Requirement >> Reproduce the whole listing below exactly.

[Given material Boundary: Start]

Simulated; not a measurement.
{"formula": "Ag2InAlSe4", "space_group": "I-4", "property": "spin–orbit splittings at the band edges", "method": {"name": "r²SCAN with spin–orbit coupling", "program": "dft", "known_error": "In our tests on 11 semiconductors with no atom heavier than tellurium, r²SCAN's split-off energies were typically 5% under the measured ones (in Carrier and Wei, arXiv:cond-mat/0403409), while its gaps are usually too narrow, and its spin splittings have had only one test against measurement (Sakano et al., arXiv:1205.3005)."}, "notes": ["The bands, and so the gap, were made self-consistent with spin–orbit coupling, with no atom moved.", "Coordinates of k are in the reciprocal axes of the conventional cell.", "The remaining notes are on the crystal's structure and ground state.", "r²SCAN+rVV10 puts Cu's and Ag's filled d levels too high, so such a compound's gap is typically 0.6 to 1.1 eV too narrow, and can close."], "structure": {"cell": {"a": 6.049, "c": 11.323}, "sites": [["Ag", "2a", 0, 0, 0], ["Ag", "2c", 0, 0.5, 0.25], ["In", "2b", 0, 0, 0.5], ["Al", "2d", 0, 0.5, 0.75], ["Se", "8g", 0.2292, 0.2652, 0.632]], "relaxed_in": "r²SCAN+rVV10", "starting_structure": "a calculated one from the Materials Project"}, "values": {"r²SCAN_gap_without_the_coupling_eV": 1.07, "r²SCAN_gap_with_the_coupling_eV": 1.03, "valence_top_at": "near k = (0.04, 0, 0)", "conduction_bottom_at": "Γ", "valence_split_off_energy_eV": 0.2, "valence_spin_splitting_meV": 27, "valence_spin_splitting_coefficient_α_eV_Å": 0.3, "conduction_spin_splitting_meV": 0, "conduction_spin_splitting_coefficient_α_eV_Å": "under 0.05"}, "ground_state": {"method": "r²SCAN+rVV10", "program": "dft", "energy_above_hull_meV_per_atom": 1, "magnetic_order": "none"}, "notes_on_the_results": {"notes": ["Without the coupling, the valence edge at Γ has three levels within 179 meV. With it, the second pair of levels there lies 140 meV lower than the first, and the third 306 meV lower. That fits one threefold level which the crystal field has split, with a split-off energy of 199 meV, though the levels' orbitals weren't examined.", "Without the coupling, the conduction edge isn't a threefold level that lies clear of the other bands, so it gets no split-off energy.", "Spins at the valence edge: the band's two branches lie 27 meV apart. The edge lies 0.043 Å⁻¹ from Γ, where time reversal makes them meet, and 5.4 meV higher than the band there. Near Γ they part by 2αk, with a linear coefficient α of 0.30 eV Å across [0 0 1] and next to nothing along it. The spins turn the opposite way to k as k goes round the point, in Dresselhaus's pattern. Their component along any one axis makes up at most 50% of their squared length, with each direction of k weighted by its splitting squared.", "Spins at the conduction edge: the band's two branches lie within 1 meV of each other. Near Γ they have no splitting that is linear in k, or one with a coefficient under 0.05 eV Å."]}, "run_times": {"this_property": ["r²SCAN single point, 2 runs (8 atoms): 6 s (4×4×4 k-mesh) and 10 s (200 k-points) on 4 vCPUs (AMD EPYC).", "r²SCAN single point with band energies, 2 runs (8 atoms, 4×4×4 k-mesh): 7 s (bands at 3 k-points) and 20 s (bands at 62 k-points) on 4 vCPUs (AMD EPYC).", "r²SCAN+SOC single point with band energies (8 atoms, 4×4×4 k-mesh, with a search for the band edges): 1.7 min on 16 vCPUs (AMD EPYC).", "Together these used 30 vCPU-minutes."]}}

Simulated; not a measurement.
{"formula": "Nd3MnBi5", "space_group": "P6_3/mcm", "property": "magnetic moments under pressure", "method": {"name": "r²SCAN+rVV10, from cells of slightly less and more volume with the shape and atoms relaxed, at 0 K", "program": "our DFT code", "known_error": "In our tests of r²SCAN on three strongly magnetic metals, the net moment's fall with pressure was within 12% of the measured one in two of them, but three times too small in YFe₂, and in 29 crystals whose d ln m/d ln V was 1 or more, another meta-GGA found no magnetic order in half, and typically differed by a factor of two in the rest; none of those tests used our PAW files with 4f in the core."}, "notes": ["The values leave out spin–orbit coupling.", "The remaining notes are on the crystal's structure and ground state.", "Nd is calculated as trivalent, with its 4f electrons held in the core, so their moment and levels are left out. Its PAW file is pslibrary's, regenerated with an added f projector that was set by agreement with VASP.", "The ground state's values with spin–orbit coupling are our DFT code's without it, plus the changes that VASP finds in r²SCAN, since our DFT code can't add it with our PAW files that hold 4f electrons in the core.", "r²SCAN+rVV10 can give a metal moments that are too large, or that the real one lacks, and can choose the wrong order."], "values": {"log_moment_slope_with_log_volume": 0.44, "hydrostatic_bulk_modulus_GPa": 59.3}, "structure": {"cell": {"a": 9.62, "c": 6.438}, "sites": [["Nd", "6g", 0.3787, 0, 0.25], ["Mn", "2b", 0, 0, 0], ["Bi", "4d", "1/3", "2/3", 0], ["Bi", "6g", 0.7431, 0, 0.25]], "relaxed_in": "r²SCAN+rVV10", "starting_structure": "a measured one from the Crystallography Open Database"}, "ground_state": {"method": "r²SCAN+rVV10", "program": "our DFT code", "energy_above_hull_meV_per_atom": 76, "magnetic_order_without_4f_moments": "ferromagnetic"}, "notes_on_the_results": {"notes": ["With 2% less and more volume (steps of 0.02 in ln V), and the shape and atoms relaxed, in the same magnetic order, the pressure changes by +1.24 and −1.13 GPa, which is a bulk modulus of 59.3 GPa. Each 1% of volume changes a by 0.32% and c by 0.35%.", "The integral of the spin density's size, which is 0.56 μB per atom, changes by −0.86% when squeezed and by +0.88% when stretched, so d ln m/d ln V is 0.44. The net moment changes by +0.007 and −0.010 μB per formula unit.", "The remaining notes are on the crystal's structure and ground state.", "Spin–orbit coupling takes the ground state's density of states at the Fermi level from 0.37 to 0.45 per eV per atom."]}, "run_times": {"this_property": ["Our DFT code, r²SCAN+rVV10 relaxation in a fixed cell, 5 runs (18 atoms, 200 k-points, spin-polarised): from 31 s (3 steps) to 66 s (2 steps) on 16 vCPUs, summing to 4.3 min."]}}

[Given material Boundary: End]

Your solution >>
Simulated; not a measurement.
{"formula": "Ag2InAlSe4", "space_group": "I-4", "property": "spin–orbit splittings at the band edges", "method": {"name": "r²SCAN with spin–orbit coupling", "program": "dft", "known_error": "In our tests on 11 semiconductors with no atom heavier than tellurium, r²SCAN's split-off energies were typically 5% under the measured ones (in Carrier and Wei, arXiv:cond-mat/0403409), while its gaps are usually too narrow, and its spin splittings have had only one test against measurement (Sakano et al., arXiv:1205.3005)."}, "notes": ["The bands, and so the gap, were made self-consistent with spin–orbit coupling, with no atom moved.", "Coordinates of k are in the reciprocal axes of the conventional cell.", "The remaining notes are on the crystal's structure and ground state.", "r²SCAN+rVV10 puts Cu's and Ag's filled d levels too high, so such a compound's gap is typically 0.6 to 1.1 eV too narrow, and can close."], "structure": {"cell": {"a": 6.049, "c": 11.323}, "sites": [["Ag", "2a", 0, 0, 0], ["Ag", "2c", 0, 0.5, 0.25], ["In", "2b", 0, 0, 0.5], ["Al", "2d", 0, 0.5, 0.75], ["Se", "8g", 0.2292, 0.2652, 0.632]], "relaxed_in": "r²SCAN+rVV10", "starting_structure": "a calculated one from the Materials Project"}, "values": {"r²SCAN_gap_without_the_coupling_eV": 1.07, "r²SCAN_gap_with_the_coupling_eV": 1.03, "valence_top_at": "near k = (0.04, 0, 0)", "conduction_bottom_at": "Γ", "valence_split_off_energy_eV": 0.2, "valence_spin_splitting_meV": 27, "valence_spin_splitting_coefficient_α_eV_Å": 0.3, "conduction_spin_splitting_meV": 0, "conduction_spin_splitting_coefficient_α_eV_Å": "under 0.05"}, "ground_state": {"method": "r²SCAN+rVV10", "program": "dft", "energy_above_hull_meV_per_atom": 1, "magnetic_order": "none"}, "notes_on_the_results": {"notes": ["Without the coupling, the valence edge at Γ has three levels within 179 meV. With it, the second pair of levels there lies 140 meV lower than the first, and the third 306 meV lower. That fits one threefold level which the crystal field has split, with a split-off energy of 199 meV, though the levels' orbitals weren't examined.", "Without the coupling, the conduction edge isn't a threefold level that lies clear of the other bands, so it gets no split-off energy.", "Spins at the valence edge: the band's two branches lie 27 meV apart. The edge lies 0.043 Å⁻¹ from Γ, where time reversal makes them meet, and 5.4 meV higher than the band there. Near Γ they part by 2αk, with a linear coefficient α of 0.30 eV Å across [0 0 1] and next to nothing along it. The spins turn the opposite way to k as k goes round the point, in Dresselhaus's pattern. Their component along any one axis makes up at most 50% of their squared length, with each direction of k weighted by its splitting squared.", "Spins at the conduction edge: the band's two branches lie within 1 meV of each other. Near Γ they have no splitting that is linear in k, or one with a coefficient under 0.05 eV Å."]}, "run_times": {"this_property": ["r²SCAN single point, 2 runs (8 atoms): 6 s (4×4×4 k-mesh) and 10 s (200 k-points) on 4 vCPUs (AMD EPYC).", "r²SCAN single point with band energies, 2 runs (8 atoms, 4×4×4 k-mesh): 7 s (bands at 3 k-points) and 20 s (bands at 62 k-points) on 4 vCPUs (AMD EPYC).", "r²SCAN+SOC single point with band energies (8 atoms, 4×4×4 k-mesh, with a search for the band edges): 1.7 min on 16 vCPUs (AMD EPYC).", "Together these used 30 vCPU-minutes."]}}

Simulated; not a measurement.
{"formula": "Nd3MnBi5", "space_group": "P6_3/mcm", "property": "magnetic moments under pressure", "method": {"name": "r²SCAN+rVV10, from cells of slightly less and more volume with the shape and atoms relaxed, at 0 K", "program": "our DFT code", "known_error": "In our tests of r²SCAN on three strongly magnetic metals, the net moment's fall with pressure was within 12% of the measured one in two of them, but three times too small in YFe₂, and in 29 crystals whose d ln m/d ln V was 1 or more, another meta-GGA found no magnetic order in half, and typically differed by a factor of two in the rest; none of those tests used our PAW files with 4f in the core."}, "notes": ["The values leave out spin–orbit coupling.", "The remaining notes are on the crystal's structure and ground state.", "Nd is calculated as trivalent, with its 4f electrons held in the core, so their moment and levels are left out. Its PAW file is pslibrary's, regenerated with an added f projector that was set by agreement with VASP.", "The ground state's values with spin–orbit coupling are our DFT code's without it, plus the changes that VASP finds in r²SCAN, since our DFT code can't add it with our PAW files that hold 4f electrons in the core.", "r²SCAN+rVV10 can give a metal moments that are too large, or that the real one lacks, and can choose the wrong order."], "values": {"log_moment_slope_with_log_volume": 0.44, "hydrostatic_bulk_modulus_GPa": 59.3}, "structure": {"cell": {"a": 9.62, "c": 6.438}, "sites": [["Nd", "6g", 0.3787, 0, 0.25], ["Mn", "2b", 0, 0, 0], ["Bi", "4d", "1/3", "2/3", 0], ["Bi", "6g", 0.7431, 0, 0.25]], "relaxed_in": "r²SCAN+rVV10", "starting_structure": "a measured one from the Crystallography Open Database"}, "ground_state": {"method": "r²SCAN+rVV10", "program": "our DFT code", "energy_above_hull_meV_per_atom": 76, "magnetic_order_without_4f_moments": "ferromagnetic"}, "notes_on_the_results": {"notes": ["With 2% less and more volume (steps of 0.02 in ln V), and the shape and atoms relaxed, in the same magnetic order, the pressure changes by +1.24 and −1.13 GPa, which is a bulk modulus of 59.3 GPa. Each 1% of volume changes a by 0.32% and c by 0.35%.", "The integral of the spin density's size, which is 0.56 μB per atom, changes by −0.86% when squeezed and by +0.88% when stretched, so d ln m/d ln V is 0.44. The net moment changes by +0.007 and −0.010 μB per formula unit.", "The remaining notes are on the crystal's structure and ground state.", "Spin–orbit coupling takes the ground state's density of states at the Fermi level from 0.37 to 0.45 per eV per atom."]}, "run_times": {"this_property": ["Our DFT code, r²SCAN+rVV10 relaxation in a fixed cell, 5 runs (18 atoms, 200 k-points, spin-polarised): from 31 s (3 steps) to 66 s (2 steps) on 16 vCPUs, summing to 4.3 min."]}}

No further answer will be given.